Tensor Train Error Estimation¶
ChebyshevTT also supports error_estimate(). The algorithm is analogous to the
full-tensor case: for each core, convert to Chebyshev coefficients via DCT-II, take
the maximum absolute value of the last coefficient slice (across all rank indices),
and sum across dimensions.
from pychebyshev import ChebyshevTT
tt = ChebyshevTT(my_func, 5, domain, [11]*5, max_rank=10)
tt.build()
print(f"TT error estimate: {tt.error_estimate():.2e}")
Two sources of TT error
The TT error estimate captures per-core coefficient truncation -- the error from using finitely many Chebyshev nodes within each core. It does not capture rank truncation error -- the error from representing the function with a low-rank TT decomposition. Think of it this way: even if every core perfectly resolves its 1-D slices (coefficient error \(\approx 0\)), the TT may still be inaccurate because the rank is too low to capture all the coupling between dimensions.

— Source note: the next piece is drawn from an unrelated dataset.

First-principles data

| formula | symmetry | theory | remark | result |
|---|---|---|---|---|
| orthorhombic ZrSe₅ | Cmcm, orthorhombic | r2SCAN with spin–orbit coupling | The undoped crystal's own electrons and holes change the coefficient by 10 μV/K or more up to 10¹⁸ per cm³ at 300 K, up to 10¹⁹ at 600 K and up to 10²⁰ at 900 K, and the second set's often at heavier doping and lower temperature too. Those values, of which some even have their sign reversed, hang on the gap, and on giving electrons and holes the same relaxation time. r2SCAN usually makes a gap too narrow. HSE06 gives these bands a gap of 0.19 eV | c-axis Seebeck coefficient αc (undoped, T = 300 K) 75 μV/K; c-axis Seebeck coefficient αc (undoped, T = 600 K) 53 μV/K; c-axis Seebeck coefficient αc (undoped, T = 900 K) 33 μV/K |
| ScAlSe3 | Ama2 | r2SCAN with spin–orbit coupling | - | Seebeck coefficient Sa of the undoped material at 900 K 135 μV/K; Seebeck coefficient along b at zero doping and T = 900 K 1027 μV/K; c-axis Seebeck coefficient αc (undoped, T = 900 K) 154 μV/K |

In practice, the rank truncation error dominates at low ranks
(max_rank \(\leq 5\)), while coefficient truncation dominates at
high ranks with few nodes. The estimate is most reliable when
max_rank is large enough that increasing it no longer improves accuracy.
Convergence Example¶
As the number of nodes increases, the error estimate should decrease -- rapidly for smooth functions. This example demonstrates spectral convergence for a 1-D function:
from pychebyshev import ChebyshevApproximation
import math
def f(x, _):
return math.sin(x[0])
for n in [5, 10, 15, 20, 25, 30]:
cheb = ChebyshevApproximation(f, 1, [[-1, 1]], [n])
cheb.build(verbose=False)
print(f"n={n:2d}: error_estimate = {cheb.error_estimate():.2e}")
For \(\sin(x)\), which is entire (analytic everywhere in the complex plane), the coefficients decay exponentially, so you should see the estimate drop by several orders of magnitude as \(n\) grows.
API Reference¶
For full method signatures and parameter details, see:
ChebyshevApproximation.error_estimate()-- error estimate for standard tensor interpolation.ChebyshevSlider.error_estimate()-- error estimate for sliding approximation (sum of per-slide errors).ChebyshevTT.error_estimate()-- error estimate for Tensor Train approximation (from coefficient cores).
References¶
- Berrut, J.-P. & Trefethen, L. N. (2004). "Barycentric Lagrange Interpolation." SIAM Review 46(3):501--517.
- Good, I.J. (1961). "The colleague matrix, a Chebyshev analogue of the companion matrix." The Quarterly Journal of Mathematics 12(1):61--68.
- Ruiz, G. & Zeron, M. (2021). Machine Learning for Risk Calculations. Wiley Finance. Section 3.4.
- Trefethen, L. N. (2013). Approximation Theory and Approximation Practice. SIAM. Chapters 3--4.